You may have heard of something called the Audio element. This is a new element added to HTML 5 that looks like this <audio src="music.mp3"/>. The Audio element is great for playing songs. You just included it in your page the same way you would include an image. The browser displays it with play controls and you are off and running. It also has a minimal JavaScript API. Unfortunately the Audio element is really only good for music playback. You can't easily play short sounds and most implementations only let you play one sound at a time. More importantly you can't generate audio on the fly or get access to the sound samples for further processing. The Audio element is good for what it does: playing music, but it is very limited.

To address these shortcomings the browser makers have introduced a new spec called the WebAudio API. It defines an entire sound processing API complete with generation, filters, sinks, and sample access. If you want to play background music use the Audio element. If you want more control use the WebAudio API.

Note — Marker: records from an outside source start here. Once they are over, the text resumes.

Ni 10.552 9.8 8.716
Ni 2.602 10.444 8.652
Si 6.187 5.375 10.323
Ni 2.65 6.911 10.333
Ni 7.926 6.901 10.276
Ni 5.269 7.54 10.334
Ni 10.575 7.54 10.273
Si 8.852 9.072 10.334
Ni 7.977 1.143 10.447
Ni 0.053 1.73 10.43
Ni 5.358 1.746 10.41
Si 3.649 3.296 10.386
Si 8.912 3.282 10.408
Si 0.929 5.372 10.351
Si 3.549 9.127 10.419
Si 6.31 11.083 10.354
Ni 2.698 1.109 10.47
Si 1.031 11.084 10.498
Ni 2.571 4.667 11.814
Ni 7.829 4.705 11.766
Ni 5.266 9.73 11.833
Ni 10.477 9.712 11.842
Ni 5.199 4.069 11.882
Ni 10.487 4.079 11.884
Ni 7.85 10.343 11.91
Si 4.475 0.354 12.036
Si 9.55 6.213 12.018
Si 1.626 8.234 12.003
Si 6.977 8.202 12.05
Si 9.56 0.33 12.111
Si 1.645 2.545 12.07
Si 6.929 2.554 12.126
Si 4.292 6.194 12.084
Ni 2.651 10.44 12.236
H 7.158 1.933 13.473
H 2.957 9.961 13.676
N 1.468 1.761 13.9
H 9.718 3.011 13.949
Si 10.185 1.594 14.022
Si 2.245 0.006 14.198
H 3.601 3.078 14.89
H 1.445 4.203 15.04
H 3.393 0.399 15.055
Si 2.159 2.917 15.148
H 1.208 10.975 15.1
H 9.909 1.086 15.391
H 1.921 2.31 16.474

A slab (40 Ni and 40 Si atoms), relaxed in vdW-DF2 with the first 32 atoms held:
80
Lattice="10.5823 0 0 0 11.5342 0 0 0 29.1088" pbc="T T F"
Si 4.347 0.486 5.198
Si 9.638 0.486 5.198
Si 1.701 2.396 5.198
Si 6.992 2.396 5.198
Ni 5.248 3.97 5.198
Ni 10.54 3.97 5.198
Ni 2.602 4.68 5.198
Ni 7.894 4.68 5.198
Si 4.347 6.254 5.198
Si 9.638 6.254 5.198
Si 1.701 8.164 5.198
Si 6.992 8.164 5.198
Ni 5.248 9.738 5.198
Ni 10.54 9.738 5.198
Ni 2.602 10.447 5.198
Ni 7.894 10.447 5.198
Ni 2.688 1.087 6.938
Ni 7.98 1.087 6.938
Ni 0.043 1.796 6.938
Ni 5.334 1.796 6.938
Si 3.59 3.37 6.938
Si 8.881 3.37 6.938
Si 0.944 5.28 6.938
Si 6.236 5.28 6.938
Ni 2.688 6.854 6.938
Ni 7.98 6.854 6.938
Ni 0.043 7.564 6.938
Ni 5.334 7.564 6.938
Si 3.59 9.138 6.938
Si 8.881 9.138 6.938
Si 0.944 11.048 6.938
Si 6.236 11.048 6.938
Si 9.627 0.458 8.631
Si 1.644 2.428 8.622
Si 6.914 2.415 8.633
Si 9.578 6.218 8.625
Ni 10.561 9.745 8.636
Ni 7.882 10.438 8.63
Si 4.336 0.454 8.668
Ni 5.253 4.026 8.693
Ni 10.543 4.018 8.678
Ni 2.62 4.626 8.655
Ni 7.876 4.651 8.66
Si 4.307 6.265 8.67
Si 1.696 8.171 8.67
Si 6.937 8.202 8.668
Ni 5.231 9.779 8.722
Ni 2.607 10.405 8.673
Ni 7.947 1.086 10.246
Ni 0.035 7.467 10.24
Ni 2.635 1.111 10.279
Si 8.887 3.289 10.333
Ni 2.713 6.856 10.33
Si 8.984 9.119 10.259
Si 0.889 11.076 10.331
Ni 0.019 1.72 10.392
Si 3.64 3.278 10.373
Si 0.966 5.336 10.437
Si 6.255 5.407 10.403
Ni 7.952 6.952 10.364
Ni 5.318 1.682 10.471
Ni 5.281 7.582 10.468
Si 3.415 9.066 10.522
Si 6.324 11.017 10.497
Ni 7.899 4.673 11.829
Ni 10.505 3.867 11.901
Ni 5.294 3.979 11.869
Ni 2.595 4.602 11.874
Ni 5.071 9.791 11.936
Ni 8.285 10.524 11.925
Si 1.771 2.451 12.039
Si 4.292 6.084 12.018
Ni 2.331 10.497 11.981
Si 4.178 0.374 12.09
Si 7.072 2.507 12.136
Si 9.737 6.062 12.124
Si 6.912 8.47 12.122
Si 9.149 1.157 12.344
Ni 9.17 8.204 12.407
Si 0.059 9.935 12.539

H 7.534 0.423 4.414
Si 7.026 5.637 4.353
Si 5.103 0.205 4.504
C 10.121 11.01 4.499
Si 6.215 8.501 4.68
C 5.202 5.36 4.908
Si 9.61 9.294 5.015
H 2.661 3.68 5.07
C 6.79 0.611 5.195
H 9.256 5.79 5.236
H 2.473 9.021 5.289
H 6.858 1.671 5.448
H 2.918 6.63 5.378
Si 4.981 3.611 5.452
C 7.781 9.125 5.508
Si 3.881 9.492 5.457
Si 2.507 1.388 5.582
H 9.819 2.284 5.619
H 0.99 5.756 5.84
C 8.298 5.944 5.755
C 3.839 0.123 5.912
C 3.143 3.171 5.936
Si 10.152 0.909 6.086
H 0.291 4.162 6.091
Si 4.225 6.466 6.08
H 1.321 10.835 6.112
C 5.007 8.146 6.225
C 1.047 0.658 6.523
Si 7.415 10.735 6.518
C 0.818 4.982 6.596
Si 8.417 7.712 6.632
H 0.109 8.004 6.719
C 10.11 8.654 6.719
C 6.264 3.65 6.82
Si 7.937 4.546 7.053
H 6.496 2.645 7.181
Si 2.425 4.317 7.309
H 10.001 3.083 7.425
H 0.148 5.383 7.364
C 8.95 0.276 7.458
H 5.305 1.615 7.516
Si 4.523 0.386 7.6
C 3.819 5.554 7.673
C 5.981 10.384 7.821
Si 5.739 8.483 7.95
C 9.099 3.286 8.012
H 1.378 7.092 7.994
H 2.813 9.418 8.046
Si 9.928 9.977 8.099
Si 5.133 4.295 8.187
C 7.467 7.755 8.259
Si 1.372 0.637 8.352
H 0.53 1.746 8.84
H 9.487 3.898 8.834
Si 7.729 5.958 8.809
C 3.221 0.854 8.936
Si 8.676 1.612 8.862
C 1.688 7.303 9.022
C 0.52 10.412 9.018
C 2.154 3.679 9.068
Si 3.412 6.56 9.226
Si 1.885 9.149 9.212
Si 3.739 2.698 9.341
H 1.226 3.15 9.255
Si 8.195 9.144 9.419
C 6.279 4.922 9.498
C 4.851 7.764 9.492
Si 6.553 10.893 9.511
H 2.108 4.581 9.688
H 10.013 5.348 9.735
H 0.955 6.832 9.682
C 7.032 1.477 9.791
C 9.201 6.039 9.969
H 9.62 7.049 9.952
Si 6.538 3.267 10.405
Si 5.577 6.299 10.505
Si 3.459 0.032 10.637
C 9.532 1.406 10.624
H 8.637 8.644 10.744
Si 10.935 0.215 10.787

Relaxed structures: amorphous SiO2/HfO2 with an oxide layer of 50% Pr and 50% Sr

Each slab has the added oxide between SiO2 below and HfO2 above. Learned potentials melted, quenched and relaxed it. DFT then relaxed only its middle, for up to 12 steps.

A slab (Hf24O106Pr4Si24Sr4), relaxed in r2SCAN:
162
Lattice="10.5 0 0 0 10.5 0 0 0 29" pbc="T T F"
O 1.267 0.123 5.114
O 0.49 7.967 5.219
O 6.557 0.323 5.309
O 2.345 2.781 5.286
O 3.813 0.568 5.426
O 9.202 10.196 5.355
O 9.549 5.747 5.607
Si 2.338 1.19 5.744
O 5.148 8.707 5.715
Si 0.176 9.542 5.686
O 1.743 5.409 5.772
O 7.135 4.186 5.932
O 4.388 4.452 6
Si 0.481 6.482 6.005
O 7.004 6.656 6.028
Si 5.132 10.328 5.972
Si 2.765 4.144 6.141
Si 7.849 10.387 6.24
Si 8.097 5.47 6.308
Si 6.256 7.944 6.647
Si 5.749 4.013 6.823
O 7.51 8.94 6.91
O 1.971 1.234 7.327
O 0.181 9.492 7.301
O 5.652 2.505 7.377
O 7.8 0.941 7.501
O 5.297 0.058 7.597
O 0.517 6.892 7.579
O 2.685 3.723 7.712
O 8.501 5.274 7.883
O 5.387 7.601 7.977
Si 6.307 1.23 8.149
O 5.978 4.854 8.213
Si 0.326 8.301 8.369
Si 2.272 2.344 8.457
Si 5.704 6.268 9.016
O 1.739 8.538 9.064
O 0.889 2.936 9.212
Sr 3.57 9.733 9.309
Si 8.327 5.165 9.438
O 9.615 8.461 9.459
O 3.167 1.618 9.552
O 6.353 1.018 9.751
O 7.157 6.301 9.82
O 7.809 3.689 9.947
O 9.9 5.14 9.911
O 4.372 6.267 9.953
O 0.144 0.404 10.314
Si 0.406 3.936 10.376
Si 9.79 9.637 10.617
O 8.221 10.009 11.063
Si 7.035 0.578 11.184
O 1.734 4.374 11.203
Si 3.639 6.821 11.321
Si 8.337 3.294 11.431
O 2.075 7.24 11.391
O 9.963 3.065 11.453
O 4.498 8.209 11.53
Sr 1.797 1.299 11.781
O 7.576 1.947 11.926
O 10.481 8.921 11.957
O 10.175 6.343 12.109
O 5.904 10.381 12.133
O 8.062 4.627 12.324
Si 0.755 7.541 12.313
Si 2.719 4.319 12.533
O 3.758 5.654 12.462
O 3.522 2.958 12.616
Si 4.757 9.331 12.725
Si 8.854 5.929 12.942
O 3.368 10.096 12.966
O 7.931 7.151 13.354
O 1.811 4.426 13.87
O 1.186 7.654 13.871
O 5.351 8.588 14.022
O 1.244 1.222 14.337
O 9.516 5.291 14.318
Pr 7.615 9.017 14.689
Sr 3.4 2.483 14.991
Pr 2.07 9.709 14.956
Sr 9.901 2.413 15.078
O 7.142 5.136 15.542
Pr 1.315 5.916 15.468
Pr 5.151 6.455 15.459
Si 8.636 5.669 15.676
O 8.529 0.515 15.801
O 2.998 7.579 16.029
O 9.104 7.196 16.089
O 3.533 0.397 16.222
O 3.483 4.68 16.188
O 6.67 7.835 16.366
O 9.601 4.743 16.648
O 9.763 2.367 17.683
Hf 8.505 0.678 17.815
O 4.427 2.467 17.815
O 9.544 9.373 17.774
O 1.733 9.46 17.779
O 7.192 2.429 17.86
O 1.956 2.477 17.854
O 1.75 5.907 17.875
Hf 8.13 7.888 17.865
O 7.056 9.704 17.913
Hf 2.988 7.736 18.008
Hf 3.253 0.687 18.138
Hf 3.259 4.15 18.123
O 7.58 5.848 18.126
Hf 8.475 3.961 18.178
O 4.553 6.393 18.164

Relaxed point defects in MgHgSi2P4 (I-4)

Each is one defect in a periodic cell, named by the atoms that it adds and removes. Nearby atoms may have rearranged, and its site needn't be the most stable one. Unless it was free, the lattice is the bulk crystal's, which may come from another functional.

The complete WebAudio API is too big to cover in this session so I will just cover the parts that are likely to be of interest to Canvas developers: sound effects and visual processing.

[browser support?]

Simple playback

For graphics we use a graphics context. Audio is the same way. we need an audio context. Since the spec isn't a standard yet we have to use the webkitAudioContext(). Be sure to create it after the page has loaded since it may take a while to initialize the sound system.

var ctx; //audio context
var buf; //audio buffer

//init the sound system
function init() {
    console.log("in init");
    try {
        ctx = new webkitAudioContext(); //is there a better API for this?
        loadFile();
    } catch(e) {
        alert('you need webaudio support');
    }
}
window.addEventListener('load',init,false);

Once the context is created we can load a sound. We load sounds just like any other remote resource, using XMLHttpRequest. However we must set the type to 'arraybuffer' rather than text, xml, or JSON. Since JQuery doesn't support 'arraybuffer' yet [is this true?] we have to call the XMLHttpRequest API directly.

//load and decode mp3 file
function loadFile() {
    var req = new XMLHttpRequest();
    req.open("GET","music.mp3",true);
    req.responseType = "arraybuffer";
    req.onload = function() {
        //decode the loaded data
        ctx.decodeAudioData(req.response, function(buffer) {
            buf = buffer;
            play();
        });
    };
    req.send();
}

Once the file is loaded it must be decoded into a raw sound buffer. The code above does this with another callback function. Once decoded we can actually play the sound.

//play the loaded file
function play() {
    //create a source node from the buffer
    var src = ctx.createBufferSource(); 
    src.buffer = buf;
    //connect to the final output node (the speakers)
    src.connect(ctx.destination);
    //play immediately
    src.noteOn(0);
}

I'm going to walk through this code snippet very carefully because it's important you understand what is going on here.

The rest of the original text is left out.